I went to bed on Friday night with the intention of rising early on Saturday to hoof it through the Undy 5000 5K I registered for a few weeks back. That was my intention. Instead, I caught up on some much needed sleep while my sainted husband took the kiddies.
This morning, I made up for my Saturday absence by attending my first ever run class at Positively Fit. I ran a little under 3.5 miles - and at 6am to boot. It was grueling, but it was also wonderful. I can hear you saying, "Wonderful? Right! What's so wonderful about that?" But it really was and here's why:
My life at home with Charlie (my darling Charlie who is battling tooth and nail against the effects of his cerebral palsy and epilepsy) is really shitty right now. He is frustrated and needy and the only way he feels he can communicate with us is by squealing.
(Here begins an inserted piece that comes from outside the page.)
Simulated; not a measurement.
{"title": "The binding of Al–O pairs in Rh", "host": {"structure": "face-centred cubic", "space_group": "Fm-3m (225)", "sites_in_the_supercell": 108, "its_shortest_side_Å": 11.4}, "method": "Plane-wave PAW DFT in VASP 6.6.1, at 0 K and with no zero-point energy, in one periodic supercell of the ideal crystal. The learned potential PET-MAD proposed starts, and r²SCAN relaxed them. PBEsol and RPBE are single points on those structures, scaled to each one's own volume, and might themselves prefer others. All three share r²SCAN's corrections for a denser k-mesh and for elastic images. Relaxations were at a fixed lattice, at 420 eV on a 2×2×2 shifted mesh. The pairs' began shaken, and any symmetry that they nearly ended with was then made exact. The guests' values are from final single points at 500 eV, on a 4×4×4 shifted mesh, with Gaussian smearing of 0.2 eV extrapolated to none. The denser mesh is 6×6×6 shifted, with r²SCAN's density held, so VASP warns of its stress and forces, which aren't used. The potential relaxed 35 placings of the pair, and r²SCAN 3 of those: the nearest few, and the potential's lowest. So a lower form, or a bound one further apart, can have been missed. Sites are compared without the correction for images, with a replaced atom going to the bulk. No run with a guest had spin.", "definitions": "A binding energy is the total energy of the two lone guests' cells, less that of the pair's cell and the perfect one, so it's positive where they attract. It's corrected for each cell's elastic energy with its periodic images, by point dipoles in an anisotropic continuum, from r²SCAN's stresses and stiffness in all three methods. Each guest is on the site that r²SCAN found lowest for it alone, of those listed as tried, and may shift in a pair. The host lacks only the atoms that the guests replace. No further vacancy, antisite or third guest takes part, and nothing precipitates, though any of those may lie far lower. Spins are collinear, with no spin–orbit coupling. A relaxation volume is that by which the free crystal would swell, and a moment is that in the atom's own sphere. A guest's neighbours are the host's atoms up to 0.35 Å beyond its nearest. A lone guest's offset of under 0.1 Å from its site may only be left from a shaken start.", "lab_check": "The check of this sort of pair against measurements is pending.", "known_errors": "The cell's size is probably the largest error. In the one test so far, going from 108 to 256 atoms moved r²SCAN's binding energy of the closest Ti–O pair in Al by 0.08 eV (44%), so one of under about 0.1 eV may be the cell's, even where the methods agree. Relaxing at the coarser settings can leave 0.02 eV in a binding energy, which is 20% of a weak one of 0.1 eV. Denser meshes moved r²SCAN's by up to 0.006 eV for Cu–Cu in Al (12% of its largest) and 0.018 for Al–O in Cu (3%), and the other two methods' by up to 0.03 and 0.04 (41% and 6%). A higher cutoff with harder datasets moved them by up to 0.008 eV (5%) in one case. Those tests moved a lone guest's relaxation volume by up to 0.8 Å³ (12%). A harder search with the same potential, from another seed, found no lower pair in 5 of 5 cases. All these tests were in Al or Cu. Halving the smearing moves a binding energy by 0.005 eV on average (5% of a weak one), and by up to 0.025. No second code has repeated these values.", "host's_volume_per_atom_Å³": {"r²SCAN": 13.77, "PBEsol": 13.5, "RPBE": 14.31}, "lone_guests_in_r²SCAN": {"Al": {"site": "in place of Rh", "neighbours_Å": "12 Rh at 2.68", "off_its_site_Å": 0.0, "Bader_charge": 2.07, "relaxation_volume_Å³": -0.2, "principal_elastic_dipoles_eV": [-0.4, -0.4, -0.4]}, "O": {"site": "between the sites", "other_sites_tried_eV_above_it": {"off-centre in a vacancy of Rh": 0.26}, "neighbours_Å": "4 Rh at 1.91", "Bader_charge": -0.85, "relaxation_volume_Å³": 11.9, "principal_elastic_dipoles_eV": [20.9, 20.9, 20.9]}}, "pairs": [{"distance_Å": 1.76, "binding_energy_eV": {"r²SCAN": 0.856, "PBEsol": 0.858, "RPBE": 0.799}, "of_which_the_corrections_eV": {"for_images": -0.012, "to_the_densest_mesh": 0.025}, "r²SCAN": {"shared_neighbours": 0, "change_in_relaxation_volume_Å³": -1.9, "host's_largest_move_Å": 0.22, "Al": {"neighbours_Å": "3 Rh at 2.48, 6 Rh at 2.72", "off_its_site_Å": 0.32, "Bader_charge": 2.18}, "O": {"neighbours_Å": "3 Rh at 1.95", "Bader_charge": -1.11}}}, {"distance_Å": 3.22, "binding_energy_eV": {"r²SCAN": -0.064, "PBEsol": -0.036, "RPBE": -0.047}, "of_which_the_corrections_eV": {"for_images": -0.001, "to_the_densest_mesh": 0.007}, "r²SCAN": {"shared_neighbours": 2, "change_in_relaxation_volume_Å³": 0.1, "host's_largest_move_Å": 0.27, "Al": {"neighbours_Å": "2 Rh at 2.65, 1 Rh at 2.66, 2 Rh at 2.67, 2 Rh at 2.69, 1 Rh at 2.71, 2 Rh at 2.72, 2 Rh at 2.73", "off_its_site_Å": 0.04, "Bader_charge": 2.04}, "O": {"neighbours_Å": "2 Rh at 1.91, 2 Rh at 1.92", "Bader_charge": -0.85}}}, {"distance_Å": 4.18, "binding_energy_eV": {"r²SCAN": 0.103, "PBEsol": 0.098, "RPBE": 0.093}, "of_which_the_corrections_eV": {"for_images": -0.003, "to_the_densest_mesh": 0.01}, "r²SCAN": {"shared_neighbours": 1, "change_in_relaxation_volume_Å³": -0.4, "host's_largest_move_Å": 0.31, "Al": {"neighbours_Å": "1 Rh at 2.51, 1 Rh at 2.61, 2 Rh at 2.65, 2 Rh at 2.66, 2 Rh at 2.68, 2 Rh at 2.71, 2 Rh at 2.76", "off_its_site_Å": 0.07, "Bader_charge": 2.09}, "O": {"neighbours_Å": "2 Rh at 1.91, 1 Rh at 1.92, 1 Rh at 1.93", "Bader_charge": -0.85}}}], "greatest_binding_energy_of_these_eV": {"r²SCAN": 0.856, "PBEsol": 0.858, "RPBE": 0.799}, "the_methods'_agreement": {"the_closest_form": "attracts in r²SCAN, PBEsol and RPBE", "each_method's_lowest_form": "attracts in r²SCAN, PBEsol and RPBE", "methods_that_prefer_another_form_than_r²SCAN's_by_over_0.02_eV": "none"}, "pairing_constant": {"about": "The number of pairs over the product of the lone guests' numbers, all three counted per host atom, in a dilute solution at equilibrium. It's summed over the listed forms that bind, each by its number of orientations, and has no vibrational or magnetic entropy, so it's good only to an order of magnitude at best. The guests may not move fast enough to reach it.", "log10_at_100_°C": {"r²SCAN": 12.2, "PBEsol": 12.2, "RPBE": 11.4}, "log10_at_400_°C": {"r²SCAN": 7.0, "PBEsol": 7.0, "RPBE": 6.6}}, "atoms_near_r²SCAN's_lowest_pair_Å": "Al 0.00 0.00 0.00; O -1.02 1.02 -1.02; Rh -2.21 2.21 -0.04; Rh -2.21 0.04 -2.21; Rh -0.04 2.21 -2.21; Rh 1.75 0.19 1.75; Rh -0.19 -1.75 1.75; Rh 1.75 -1.75 -0.19; Rh -2.09 0.18 1.73; Rh -0.18 2.09 1.73; Rh 1.73 2.09 -0.18; Rh -2.09 -1.73 -0.18; Rh 1.73 0.18 -2.09; Rh -0.18 -1.73 -2.09; Rh -4.00 0.18 -0.18; Rh -0.18 4.00 -0.18; Rh -0.18 0.18 -4.00; Rh -2.09 2.09 -4.00; Rh -4.00 2.09 -2.09; Rh -2.09 4.00 -2.09", "doubts": ["Some of these results are doubtful; see the notes after them."], "notes_on_the_results": {"doubts": ["r²SCAN's binding energy is still +0.10 eV in the farthest form, so further shells, and the guests' periodic images, may matter too."]}, "run_times": ["a reference's energy against its size, by r²SCAN in VASP (1 atoms): 79 s on 32 vCPUs (AMD EPYC).", "a reference's energy against its size, by PBEsol in VASP (1 atoms): 105 s on 32 vCPUs (AMD EPYC).", "a reference's energy against its size, by RPBE in VASP (1 atoms): 43 s on 32 vCPUs (AMD EPYC).", "a relaxation by r²SCAN at the quick settings, in VASP, 10 runs (108 to 109 atoms): 1,771 to 4,744 s each on 32 vCPUs (AMD EPYC, Intel Xeon).", "the strained host, for its stiffness, by r²SCAN in VASP, 6 runs (1 atoms): 308 to 544 s each on 32 vCPUs (AMD EPYC, Intel Xeon).", "tests of the perfect cell for a distortion and a moment, by r²SCAN in VASP (108 atoms): 8,045 s on 32 vCPUs (AMD EPYC).", "a single point by r²SCAN at the final settings, and on a denser mesh with its density held, in VASP, 7 runs (108 to 109 atoms): 3,075 to 24,031 s each on 32 vCPUs (AMD EPYC, Intel Xeon).", "a search with the learned potential PET-MAD, 6 runs: 23 to 150 s each on 8 vCPUs (AMD EPYC, Intel Xeon).", "a single point by PBEsol at the final settings, in VASP, 6 runs (108 to 109 atoms): 488 to 4,322 s each on 32 vCPUs (AMD EPYC, Intel Xeon).", "a single point by RPBE at the final settings, in VASP, 6 runs (108 to 109 atoms): 757 to 5,488 s each on 32 vCPUs (AMD EPYC, Intel Xeon)."]}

Its that same high pitched screaming piglet-style squeal that he's been doing since the beginning of September. It sucks all of the oxygen out of the room and leaves everyone in its wake with tears and a migraine. His screaming has me crying at every turn. I cried through boot camp class on Monday. I spent 15 minutes in the shower on Tuesday crying into a towel. I fell apart on my Chiropractor's table today. I'm just at a complete loss. So when I went running this morning, I was able to treat myself to a cool November breeze, the soft sound of foot fall and a quiet conversation with a running partner. My legs were killing me, but my world was quiet. For a brilliant 55 minutes, I had a little peace.